Bucharest, 4 November 1996 (RFE/RL) -- The first official results in Romania's parliamentary election confirm that the anti-communist opposition has taken a strong lead.

With about 20 percent of the votes counted from yesterday's election, the Central Electoral Bureau in Bucharest said the anti-communist Democratic Convention (CDR) won just over 30 percent of the vote for the Lower Chamber of Deputies. The former communists in President Ion Iliescu's Party of Social Democracy had just over 20 percent.

Similar results were reported by the Electoral Bureau in the race for the Upper house, or Senate.

Former Prime Minister Petre Roman's Social Democratic Union was running third in races for both chambers, with about 13 percent support. The ethnic Hungarian party placed fourth with six percent and the Romanian nationalist parties appear to be the only other political group which will get parliamentary representation by meeting a three percent support threshhold.

In the Presidential race, incumbent Iliescu has a three percent lead over CDR leader Emil Constantinescu. Iliescu and Constantinescu will run-off in a second round of voting in two weeks .
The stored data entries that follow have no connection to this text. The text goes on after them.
Computed values

At the r2SCAN level, the Mg$_{3}$TiRh$_{4}$ (10$\bar{1}$0) surface [No. 166] (slab thickness = 5.0 Å) shows a vacuum work function of 3.86 eV. At the HSE06 level, the Nb$_{5}$WMo$_{4}$ (101) surface [No. 123] (slab thickness = 12.5 Å) shows a vacuum work function of 3.56 eV. According to r2SCAN+rVV10, the KAgF$_{3}$ (100) surface [No. 62] (slab thickness = 12.3 Å) has a vacuum work function of 6.31 eV. At the HSE12s level, the (110) surface of Ta4Rh5In [P4/mmm] (4.1 Å film) shows a vacuum work function of 4.25 eV. At the LDA level, the Zr$_{3}$VIn$_{2}$C$_{2}$ (11$\bar{2}$0) surface [No. 156] (slab thickness = 6.5 Å) shows a vacuum work function of 3.58 eV. According to r2SCAN+SOC, the Zr$_{8}$Au (001) surface [No. 139] (slab thickness = 8.4 Å) has a vacuum work function of 3.58 eV. At the r2SCAN level, the TiW$_{2}$Mn (110) surface [No. 216] (slab thickness = 4.3 Å) shows a vacuum work function of 4.45 eV. According to r2SCAN, the WCr$_{2}$ (001) surface [No. 139] (slab thickness = 13.2 Å) (remark: doubtful) has a vacuum work function of 3.88 eV.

Ac2 N2 Se1 (C2/c) | r²SCAN shifted to the HSE06 gap | n(589 nm) nearly ⊥ bc: 2.83 | refractive index at 589 nm for light polarized along b: 2.87 | n(589 nm) at 7° from c: 3.00
F6 K1 Rb2 Ru1 (C2/m) | r²SCAN shifted to the HSE06 gap | index of refraction at 47° to the a-axis for a wavelength of 589 nm: 1.50 | refractive index at 589 nm for light polarized along b: 1.51 | n(589 nm) at 12° from c: 1.51
Cs2Ag2Ni(SCN)6·2H2O (P2_1/c) | r²SCAN+rVV10 shifted to the HSE06 gap | index of refraction at 28° to the a-axis for a wavelength of 589 nm: 1.72 | n(589 nm) at 23° from c: 1.91 | refractive index at 589 nm for light polarized along b: 2.02
F4 Ti1 (Pnma) | r²SCAN+rVV10 shifted to the HSE06 gap | real part of the refractive index for E ∥ a at 589 nm: 1.66 | refractive index at 589 nm for light polarized along b: 1.53 | refractive index at 589 nm for light polarized along c: 1.66
C11H21NO4 (P21) | r²SCAN+rVV10 shifted to the HSE06 gap | index of refraction at 9° to the a-axis for a wavelength of 589 nm: 1.58 | refractive index at 589 nm for light polarized along b: 1.61 | n (λ = 589 nm, E nearly ⊥ ab): 1.61
Bi2 O4 Pd1 (P4/ncc) | r²SCAN shifted to the HSE06 gap | n⊥c (λ = 589 nm): 2.52 | refractive index at 589 nm for light polarized along c: 2.57
Bi2CoSnO6 (P21/c) | r²SCAN+U shifted to the HSE06 gap | refractive index at 589 nm for light polarized along b: 2.43 | refractive index at 589 nm for light polarized along c: 2.47 | refractive index along a* (λ = 589 nm): 2.48
LuBr2Cl (C2/m) | r²SCAN+rVV10 shifted to the HSE06 gap | n(589 nm) at 40° from c: 1.85 | refractive index at 589 nm for light polarized along b: 1.87 | index of refraction at 20° to the a-axis for a wavelength of 589 nm: 1.90
As1 Br1 S1 (P2_1/c) | r²SCAN+rVV10 shifted to the HSE06 gap | index of refraction at 3° to the a-axis for a wavelength of 589 nm: 2.45 | refractive index at 589 nm for light polarized along b: 2.79 | n (λ = 589 nm, E nearly ⊥ ab): 2.81
Co(H2PO2)Cl·H2O (Pbca) | r²SCAN+U+rVV10 shifted to the HSE06 gap | real part of the refractive index for E ∥ a at 589 nm: 1.74 | refractive index at 589 nm for light polarized along b: 1.68 | refractive index at 589 nm for light polarized along c: 1.70
α-Hg2MoO4 | r²SCAN+rVV10 shifted to the HSE06 gap | refractive index at 589 nm for light polarized along b: 2.47 | index of refraction at 29° to the a-axis for a wavelength of 589 nm: 2.68 | n(589 nm) at 54° from c: 3.08
C7H8O2 (P2_1/c) | r²SCAN+rVV10 shifted to the HSE06 gap | n (λ = 589 nm, E nearly ⊥ ab): 1.58 | index of refraction at 4° to the a-axis for a wavelength of 589 nm: 1.67 | refractive index at 589 nm for light polarized along b: 1.72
Simulation summary

single oxygen vacancy with an added NH unit near the amorphous Al₂O₃/amorphous InGaZnO₄ heterointerface, 5.1 Å from interface 1 on the amorphous Al₂O₃ side by DFT-HSE06 (remark: one site in one model; shallow levels aren't counted) → stable charge state at the a-InGaZnO₄ VBM 2 e, equilibrium defect charge in the n-type limit, EF = EC of amorphous InGaZnO₄ 0.00 e
an O vacancy with added NH near the interface of amorphous SiO2 on amorphous InGaZnO4 (model 2), 0.5 Å into the amorphous InGaZnO4 from interface 1 by DFT-r2SCAN (remark: one site in one model; shallow levels aren't counted) → stable charge state at the a-InGaZnO₄ VBM 1 e, equilibrium defect charge in the n-type limit, EF = EC of amorphous InGaZnO₄ 0.00 e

Au₃Tl₂InO₆ (#12) | GGA-PBEsol | average volume per atom 15.7 Å³ per atom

Pd6Ge2As [P31m], Pb_Ge, 1/12 substitution by r2SCAN-L (remark: doubtful: it includes the strain energy of another functional's geometry) -> ΔE_sub 0.72 eV
(1 0 0) Y2Cu2O5 surface [C2/m], 11.5 Å thick layer by HSE -> near-Fermi-level density of states (DOS, window half-width ≈ 0.2 eV) 0.203 states/eV per atom
Hf2Sn2PtSe10, freestanding sheet by mTASK -> electron affinity 4.47 eV
Ba5Cd6 [P-6m2] by GGA-PBEsol -> near-Fermi-level density of states (DOS, window half-width ≈ 0.4 eV) 0.876 states/eV per atom
Ca3Pt2In3 [P31m], Pd_Pt, 1/6 substitution by HSE -> ΔE_sub 0.24 eV
Tl5Te3 [I4/mcm], S_Te (10-fold site), 1/12 substitution by r²SCAN -> near-Fermi-level density of states (DOS, window half-width ≈ 0.4 eV) 0.323 states/eV per atom
NbMo7 [R-3m], V_Mo (q = 0) (site 3 of 3), 32-atom supercell, Mo-rich conditions by PET-MAD-S 1.6 (machine-learned potential) -> E_f 3.00 eV
tetragonal Fe2B [I4/mcm] by r²SCAN -> near-Fermi-level density of states (DOS, window half-width ≈ 0.4 eV) 0.462 states/eV per atom, degree of spin polarisation around EF -44.38 %, largest local spin magnetic moment μ_spin 2.496 Bohr magnetons [experiment: ordered moment 1.9 μB (tetragonal CuAl2-type, for Fe)]
Sn4Ge4SeSTe6 [Pm] by DFT-LDA -> formation energy per atom -0.23 eV per atom
PdSiGe2P2 [P1] by r²SCAN -> mean Ge–neighbor distance (4 nearest neighbors) 2.403 Å
Mn4Al3 [I4/mmm], (001) surface, 10.4 Å film by GGA-PBEsol -> near-Fermi-level density of states (DOS, window half-width ≈ 0.2 eV) 0.983 states/eV per atom
Ca4ZnO5 [I4] by GGA-PBEsol -> calculated minimum direct energy gap 3.296 eV
(0 1 0) PbS2 surface [Pnnm], 10.5 Å thick layer by r²SCAN -> surface energy σ 0.21 J/m²
rocksalt CdS by r²SCAN -> median photon energy of the optical transitions 5.006 eV
V14WMo [Cmmm], neutral W-on-V antisite (site 2 of 6), 32-atom cell, from the pure elements by r2SCAN+SOC -> E_f -0.07 eV
PdSnSe3, Bi_Se (next to 3 Pd) in a sheet, 1/12 substitution by r²SCAN -> lattice constant a 3.857 Å, cell length b 6.676 Å, vertical distance between the top and bottom atoms 6.623 Å, average of the 3 shortest interatomic distances from the doping site 2.737 Å, relative change in area per atom 1.788 %
(0 0 1) LiLaSn2 surface [Cmcm], 11.3 Å thick layer by r²SCAN -> near-Fermi-level density of states (DOS, window half-width ≈ 0.2 eV) 0.443 states/eV per atom
rhombohedral Bi2Te3, freestanding sheet, thickness of 2 layers by r2SCAN+rVV10 -> calculated energy band gap 0.88 eV [experiment: Bi2Te3 (rhombohedral tetradymite, R-3m): band gap 0.14 eV (film, 10 layers, 300 K, ARPES)]
GdNiAl [P-62m] by r²SCAN -> total magnetic moment per atom 2.47 μ_B/atom
(1 1 0) TiCu2Ga surface [Fm-3m], 8.4 Å thick layer by HSE03 -> calculated energy band gap 0.00 eV
Ag5Al7 [Pm], Pt_Ag (site 4 of 5), 1/10 substitution by r²SCAN -> lattice constant a 5.704 Å, cell length b 3.918 Å, lattice parameter c 9.153 Å, average of the 12 shortest interatomic distances from the doping site 2.833 Å, volume change per atom -1.541 %
BeCu2I4 [I-42m] by HSE -> calculated energy band gap 3.65 eV
ScIn3Zn2N2 [Amm2] by PET-MAD-S 1.6 (machine-learned potential) -> highest Γ-point phonon frequency of the simulation cell 485.2 1/cm
(1 0 0) BaZnTiSe4 surface [P4/nbm], 12.2 Å thick layer by PET-OMat-S (machine-learned potential) -> surface energy σ 0.15 J/m²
First-principles data

compound; space group; case; functional; energy measured from that of the Pmm2 ordering with an unlike-pair fraction of 100% [meV/atom]
ordered Mg0.5Zn0.5CuO2; Pmm2; Pmm2-ordered, unlike-pair fraction 67%; SevenNet-l3i5 (machine-learned potential); 24.18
Computed values

compound & space group & case & method & remark & reflectivity at 589 nm [%] & index of refraction n for 589 nm light & extinction coefficient at 589 nm & index of refraction n for 193 nm light & extinction coefficient at 193 nm \\
\hline
HfSnS2Te2 & P-3m1, No. 164 & - & rev-vdW-DF2 & - & 25.86 & 2.618 & 1.018 & 1.782 & 2.329 \\
TaNbPd & P4/nmm & - & MS-B86bl & - & 58.17 & 3.834 & 3.646 & 1.198 & 2.730 \\
cubic perovskite barium bismuthate & - & at 16 GPa & PBEsol & - & 0.357 & 1.085 & 0.092 & 2.317 & 0.928 \\
Ti2PSb & P63/mmc & +2% uniaxial strain along [11-20] & AM05 & - & 43.27 & 3.521 & 2.095 & 1.273 & 2.377 \\
CsCd4Bi3 & P4/mmm & - & PBEsol+D3(BJ) & doubtful: it relaxed to a cell whose proportions differ from the given one's by over 8% & 53.80 & 3.905 & 3.123 & 0.583 & 1.756 \\
Cu4Al & P213, No. 198 & - & r²SCAN & - & 68.08 & 2.306 & 4.239 & 1.067 & 1.790 \\
Ni2AgCu2In & P-6m2, No. 187 & - & LDA & - & 57.01 & 2.311 & 3.246 & 1.210 & 1.886 \\
SnGe5Se5Te & P2/m, No. 10 & at 2 GPa & PBEsol & - & 76.64 & 3.607 & 6.367 & 1.450 & 1.787 \\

{"formula": "amorphous phase of Co65Al35", "case": "melt-quenched, begun with parallel moments, atoms at rest, two spin channels in parallel", "xc": "LDA + Kubo-Greenwood on PBEsol geometries", "remark": "the same calculation in PBEsol missed its lab check on glasses; spin mixing could raise it; one sample is partly crystalline; a learned potential made the glass", "zero-temperature resistivity [μΩ-cm]": 119}
{"formula": "zinc-blende SiGe", "sg": "F-43m", "case": "interstitial Ge, an ordered alloy, charge 0, atom: Ge with 3 Ge at 2.43 to 2.63 Å and 4 Si at 2.49 to 2.92 Å, part of the defect", "xc": "HSE06 ΔSCF on r2SCAN geometries", "remark": "such values missed their lab check; metastable, as the same atoms form a lower defect; one k-point can split like atoms by about 0.3 eV", "Ge 2p core-level binding energy shift from the defect-free crystal [eV]": -0.07}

Cd2HgTe3 (space group Pm) by PBEsol+D3 => heat of formation -0.2 eV atom⁻¹
rhombohedral ZnSiSe3 (space group R3c), (11-20) surface, 6.5 Å thick film by DFT (PBE) (remark: doubtful: the cells may differ in a second way, such as a distortion that only some of them made, so their differences needn't come from the stated change) => valence band maximum below the vacuum level 5.4 eV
rhombohedral BiNaSSe (R3m) by PET-OMAD-S (machine-learned potential) → Hill shear modulus 23.86 GPa, VRH-averaged elastic modulus E 58.89 GPa, single-crystal elastic constant C11 74.16 GPa, single-crystal elastic constant C12 22.19 GPa, single-crystal elastic constant C13 21.82 GPa, single-crystal elastic constant C33 55.51 GPa
Hf2TaC3 (I4/mmm) by PET-OMAD-S (machine-learned potential) → Hill shear modulus 172.4 GPa, VRH-averaged elastic modulus E 422.2 GPa, single-crystal elastic constant C11 470.9 GPa, single-crystal elastic constant C12 203.1 GPa, single-crystal elastic constant C13 89.31 GPa, single-crystal elastic constant C33 592.7 GPa
rhombohedral Cd3BeTeSe3 (R3m) by MACE-MPA-0+D3(BJ) (machine-learned potential) → Hill shear modulus 16.30 GPa, VRH-averaged elastic modulus E 44.23 GPa, Γ-point frequency of the computational cell's topmost phonon branch 449.8 1/cm, ΔE_mix vs. P-43m BeCd3Se4 and P-43m BeCd3Te4 16.58 meV atom⁻¹, VRH Poisson's ratio 0.357, speed of sound (longitudinal, polycrystalline) 3.630 km/s
TiNbW2N4 (Amm2) by PET-OMAD-S (machine-learned potential) → Hill shear modulus 199.6 GPa, VRH-averaged elastic modulus E 496.1 GPa, VRH Poisson's ratio 0.243, speed of sound (longitudinal, polycrystalline) 7.094 km/s, aggregate shear-wave velocity V_S 4.136 km/s, θ_D^el 633.1 K
orthorhombic Al2Ga2Zn4CaLi (C222) by MACE-MPA-0 (machine-learned potential) → Hill shear modulus 23.50 GPa, VRH-averaged elastic modulus E 61.54 GPa, Γ-point frequency of the computational cell's topmost phonon branch 238.6 1/cm, VRH Poisson's ratio 0.309, speed of sound (longitudinal, polycrystalline) 4.377 km/s, aggregate shear-wave velocity V_S 2.299 km/s
orthorhombic CuIrBa2 (Amm2) by MACE-MPA-0 (machine-learned potential) → Hill shear modulus 17.77 GPa, VRH-averaged elastic modulus E 45.87 GPa, VRH Poisson's ratio 0.290, speed of sound (longitudinal, polycrystalline) 2.886 km/s, aggregate shear-wave velocity V_S 1.568 km/s, θ_D^el 166.8 K
rhombohedral Ir3Ca2As (R-3m) by SevenNet-l3i5 (machine-learned potential) → Hill shear modulus 42.12 GPa, VRH-averaged elastic modulus E 112.3 GPa, single-crystal elastic constant C11 213.1 GPa, single-crystal elastic constant C12 106.7 GPa, single-crystal elastic constant C13 55.58 GPa, single-crystal elastic constant C33 171.3 GPa
tetragonal Hg2CdSeTe2 (I-4m2) by PBEsol+SOC → Hill shear modulus 13.96 GPa, VRH-averaged elastic modulus E 37.94 GPa, single-crystal elastic constant C11 69.72 GPa, single-crystal elastic constant C12 26.88 GPa, single-crystal elastic constant C13 39.22 GPa, single-crystal elastic constant C33 54.34 GPa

DFT results

1. orthorhombic nickel germanide: r2SCAN ΔE_f -0.28 eV/atom
2. tetragonal UPS (No. 129): PBEsol ΔE_f -1.20 eV/atom
3. hexagonal TlInSb₄ (No. 191), m/n superlattice, m = 1, n = 1: PBEsol ΔE_f 0.05 eV/atom
4. Zr2Ti2IrCu (Pmm2), 2 + 2 superlattice: HSE06 (remark: doubtful: it includes the strain energy of another functional's geometry) ΔE_f -0.38 eV/atom
5. Sr3Ca3Zn2 (Pmma), 2 + 2 superlattice: LDA (remark: doubtful: it includes the strain energy of another functional's geometry) ΔE_f 0.05 eV/atom
6. trigonal HfVSe₄ (No. 164): r2SCAN+rVV10 (remark: doubtful: it includes the strain energy of another functional's geometry) ΔE_f -1.15 eV/atom
7. orthorhombic Ni₂ZnHgGa₂ (No. 47), m/n superlattice, m = 1, n = 1: r2SCAN ΔE_f -0.15 eV/atom
8. tetragonal AuAlZn (No. 129), m/n superlattice, m = 1, n = 1: HSE06 (remark: doubtful: it includes the strain energy of another functional's geometry) ΔE_f -0.28 eV/atom
9. cubic UCo₄Sn (No. 216): HSE06 (remark: doubtful: it includes the strain energy of another functional's geometry) ΔE_f 0.34 eV/atom
10. tetragonal LuKF₄ (No. 123): PBEsol ΔE_f -3.65 eV/atom
11. rhombohedral AuSn₄Sb (No. 166): HSE06 (remark: doubtful: it includes the strain energy of another functional's geometry) ΔE_f 0.07 eV/atom
12. tetragonal BaAg₂Sb₂ (No. 139): HSE06 (remark: doubtful: it includes the strain energy of another functional's geometry) ΔE_f -0.57 eV/atom
13. hexagonal Ti₄ZnGaN₂ (No. 187), m/n superlattice, m = 1, n = 1: SOGGA ΔE_f -1.27 eV/atom
14. tetragonal MnFePt₂Ni₄ (No. 115), m/n superlattice, m = 1, n = 1: PBEsol ΔE_f -0.15 eV/atom
15. monoclinic Ba₃STeSe (No. 13), m/n superlattice, m = 2, n = 2: LDA (remark: doubtful: it includes the strain energy of another functional's geometry) ΔE_f -2.00 eV/atom
16. Cr2TiTe2Se2 (Cm), 1 + 1 superlattice: r2SCAN ΔE_f -0.79 eV/atom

Simulation summary

Zn3Ta2O8 (Cmce) / PBEsol / electron band mass 0.46 mₑ
Zn2InNO2 (Cmc21) / r²SCAN / electron band mass 0.10 mₑ
MgSnF6 (C2/m) / rev-vdW-DF2 / electron band mass 0.65 mₑ
Pb3Zn2STe4 (Cm) / LDA (remark: doubtful) / electron band mass 0.34 mₑ
NaBTiO4 (I-4) / EV93 / electron band mass 4.97 mₑ
KC2O2 (C2/m) / HLE16 (remark: doubtful) / electron band mass 6.25 mₑ
BaMgTe2 (R-3m) / r²SCAN / electron band mass 0.40 mₑ
Zn3MoN4 (I-42m) / PBEsol (remark: doubtful) / electron band mass 0.61 mₑ
Ag2CdSiS4 (Pmn21) / r2SCAN+D4 / electron band mass 0.22 mₑ
AuPO4 (I-4) / r²SCAN / electron band mass 3.46 mₑ
PbAl2Si2O8 (P-3) / r2SCAN+rVV10 / electron band mass 0.62 mₑ
CdZn3Se3Te (Pmm2) / HISS+SOC / electron band mass 0.14 mₑ
SnPb2O6 (C2/m) / N12 (remark: doubtful: the gap is so narrow that the bands may be inverted) / electron band mass 0.20 mₑ
Sn2Zn2Se3Te (Cm) / r²SCAN (remark: doubtful) / electron band mass 0.25 mₑ
LuBiO4 (C2/c) / PBEsol / electron band mass 0.24 mₑ
LiAuF4 (I4/mcm) / PBEsol (remark: doubtful) / electron band mass 1.71 mₑ
AlInGa4P4Sb2 (P1) / vdW-DF-C09 (remark: doubtful) / electron band mass 0.08 mₑ
NaScS2O8 (P-3m1) / PBEsol (remark: doubtful) / electron band mass 1.18 mₑ
Mg4SiGeO8 (P3m1) / HLE17 / electron band mass 0.51 mₑ
Mg2Zn3S4Te (R3m) / r2SCAN+D4 / electron band mass 0.21 mₑ
K5H4Br (Immm) / PBEsol / electron band mass 0.61 mₑ
SnGe4S2Te3 (Cm) / r²SCAN / electron band mass 0.24 mₑ
CaSr2Br6 (R-3m) / SOGGA / electron band mass 0.34 mₑ
LiTeO3F (C2/m) / r2SCAN+D3(BJ) / electron band mass 0.66 mₑ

Al2NP (#26)
functional: PBEsol
calculated band gap Eg: 0.48 eV

AlCu (R-3m)
functional: r2SCAN
300 K lattice-scattering resistivity in the basal plane: 5.308 μΩ-cm
phonon contribution to the c-axis resistivity at room temperature: 6.094 μΩ-cm
λ: 0.308
electron mean free path at room temperature: 15.90 nm
measured: AlCu (body-centered orthorhombic): resistivity 11.4 μΩ cm

anti-La2O3-type Mg3Sb2, under 1 GPa
functional: PBEsol
remark: without LO-TO splitting
highest-frequency Γ mode without LO–TO splitting: 251 cm⁻¹

gamma-AlTi (#123)
functional: PBEsol
Debye characteristic temperature from elastic data: 567.5 K

CMo2N2Zr (#156)
functional: PBEsol
lowest zone-centre optic mode frequency (negative when imaginary): 103.2 cm⁻¹

AlInP2 (#156)
functional: r2SCAN+D4
remark: without LO-TO splitting
highest-frequency Γ mode without LO–TO splitting: 424 cm⁻¹

hcp Hf (P63/mmc), at 6 GPa
functional: PBEsol
atomic volume: 20.5 Å³/atom
measured: Hf (P63/mmc) at ambient pressure: volume 22.38 Å³/atom (diffraction)

STeZn2 (#115)
functional: PET-OMAD-S (machine-learned potential)
bulk elastic modulus: 60 GPa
Calculated properties

Pb2CdS3 (I4/mmm) | AM05 (remark: doubtful: it includes the strain energy of another functional's geometry) | formation energy -0.46 eV per atom
Na$_{2}$LiCoH$_{6}$ (P-3m1) | RPA@PBEsol (remark: doubtful: it includes the strain energy of another functional's geometry) | formation energy -0.27 eV per atom
Sc$_{2}$CoGa (P4/mmm) | r2SCAN+rVV10 | formation energy -0.56 eV per atom
PTlF$_{6}$ (R-3) | optB88-vdW (remark: doubtful: it includes the strain energy of another functional's geometry) | formation energy -2.43 eV per atom
Ag$_{3}$AuCd$_{2}$O$_{8}$ (P-1) | MACE-MPA-0 (machine-learned potential) | formation energy -0.48 eV per atom
PbCdSn2Te4 (I4/mmm) | PBEsol | formation energy -0.30 eV per atom
rhombohedral perovskite KNbO$_{3}$ | PBEsol | formation energy -2.62 eV per atom; vs experiment: KNbO3 (orthorhombic perovskite, Amm2): formation enthalpy = -1336 kJ/mol (powder, 298 K, oxide melt solution calorimetry with thermochemical cycle)
BaAl$_{2}$S$_{4}$ (I422) | PET-MAD-S 1.6 (machine-learned potential) | formation energy -1.75 eV per atom
barysilite-type Pb$_{3}$Si$_{2}$O$_{7}$ | r²SCAN (remark: doubtful: it includes the strain energy of another functional's geometry) | formation energy -2.22 eV per atom
LaCo$_{2}$Ga$_{2}$ (P4/nmm) | HSE06 | formation energy -0.14 eV per atom
LaY$_{2}$O$_{4}$I (P4/mmm) | PBEsol | formation energy -3.27 eV per atom
Ba2MgCdAs4 (I-4m2) | PBEsol | formation energy -0.74 eV per atom
Cs$_{2}$LiScCl$_{6}$ (Fm-3m) | LDA (remark: doubtful: it includes the strain energy of another functional's geometry) | formation energy -2.30 eV per atom
TaCo$_{2}$Ga (P4/mmm) | r²SCAN | formation energy -0.22 eV per atom
Al3B3N4Sb2 (P3m1) | LAK (remark: doubtful: it includes the strain energy of another functional's geometry) | formation energy -0.21 eV per atom
Al$_{3}$Se$_{2}$S (P3m1) | HSE06+D3(BJ) | formation energy -0.86 eV per atom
Sr2PdPt3Ga4 [P-4m2] / r²SCAN / gallium 4p occupation number per atom: 2.2 / centroid of the occupied Ga 4p PDOS (E$_{F}$ = 0): -3.23 eV
Ti6CuSn2 [P-62m] / r²SCAN / magnetic moment: 0.00 μB per atom
UBi [Pm-3m] / r2SCAN+rVV10 / g(E$_{F}$): 0.40 per eV per atom
Mg2NbIr3 [Cmmm] / r²SCAN / ΔH$_{f}$: -0.58 eV per atom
Within PBEsol, a neutral S-site vacancy (V$_{S}$) in MoNbSSe$_{3}$ (#156) (24-atom simulation cell) (remark: doubtful) is found to have a density of states within about 0.4 eV of the Fermi level of 0.283 states/eV per atom. The (110) face of thortveitite-type Cd$_{2}$As$_{2}$O$_{7}$ (t$_{film}$ = 11.1 Å) was studied in PBE0@PBE, where its computed smallest direct gap equals 4.577 eV. Within PBE, the (11$\bar{2}$0) face of GaInSb$_{2}$ (#156) (t$_{film}$ = 9.1 Å) is found to have an ionization potential of 4.76 eV. Within MACE-MPA-0 (machine-learned potential), the (11$\bar{2}$0) face of 2H-AlP (t$_{film}$ = 3.9 Å) is found to have a surface energy of 0.70 J/m². A neutral C interstitial (C$_{i}$) in HfSi$_{4}$C$_{5}$ (#82) (40-atom cell, chemical potentials of the pure elements) was studied in r2SCAN, where its defect formation energy equals 4.52 eV. A neutral Al-site vacancy (V$_{Al}$) in Al$_{2}$Ga$_{3}$InP$_{6}$ (#115) (24-atom cell, chemical potentials of the pure elements) was studied in PBE (remark: doubtful: it includes the strain energy of another functional's geometry), where its defect formation energy equals 4.66 eV. Substitutional F on the O site (F$_{O}$) (next to 2 Nb and 1 W) in VWNb$_{2}$O$_{8}$ (#10) (site fraction 1/16) was studied in RPBE, where its density of states within about 0.4 eV of the Fermi level equals 0.465 states/eV per atom, its spin polarisation near the Fermi level equals 25.41 %, its net spin moment of the cell equals 2.738 μB and its largest spin moment on one atom equals 1.211 μB. Within optB88-vdW, a neutral S-site vacancy (V$_{S}$) (next to 3 Hf) in NbHfS$_{4}$ (#164) (24-atom simulation cell) is found to have a density of states within about 0.4 eV of the Fermi level of 0.506 states/eV per atom.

Simulation summary

At the r2SCAN+rVV10 level, monoclinic P5Te (C2/m) shows a theoretical Eg (freestanding monolayer) of 0.71 eV. At the r2SCAN+rVV10 level, rhombohedral LuYO2I2 (R3m) shows a V/N of 22.8 Å^3/atom.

Senior Convention officials are already celebrating victory without waiting for results to be confirmed.

Lucian Hossu Longin, a senior CDR member, told Romanian television that people realized a total change was needed after what he called "seven years of pseudo-democracy and neo-communist rule."

"This is a natural reaction because all the promises turned out to be lies and people's lives became worse and worse," he said.

Meanwhile, maneuvering is under way to gain extra support for the two presidential candidates in the runoff. Third-place-finisher Roman said it would be "premature" to announce support for Constantinescu.

Observers from the Council of Europe and the Organization for Security and Cooperation in Europe (OSCE) said today that Romania's general election yesterday was free and fair, despite problems with its organization.

Geza Jeszenszky, former Hungarian foreign minister and head of a Council of Europe delegation, told a news conference in Bucharest that "as far as we can see now, Romania had free elections, reasonably fair and transparent."

"There was no intimidation or undue influence," he said.

A delegation from the OSCE said earlier today that its monitors who watched over polling have reached the same conclusion. At the same time, Jeszenszky expressed concern about errors in voting lists, and said improvements could be made in counting the votes, which is now mainly done by hand.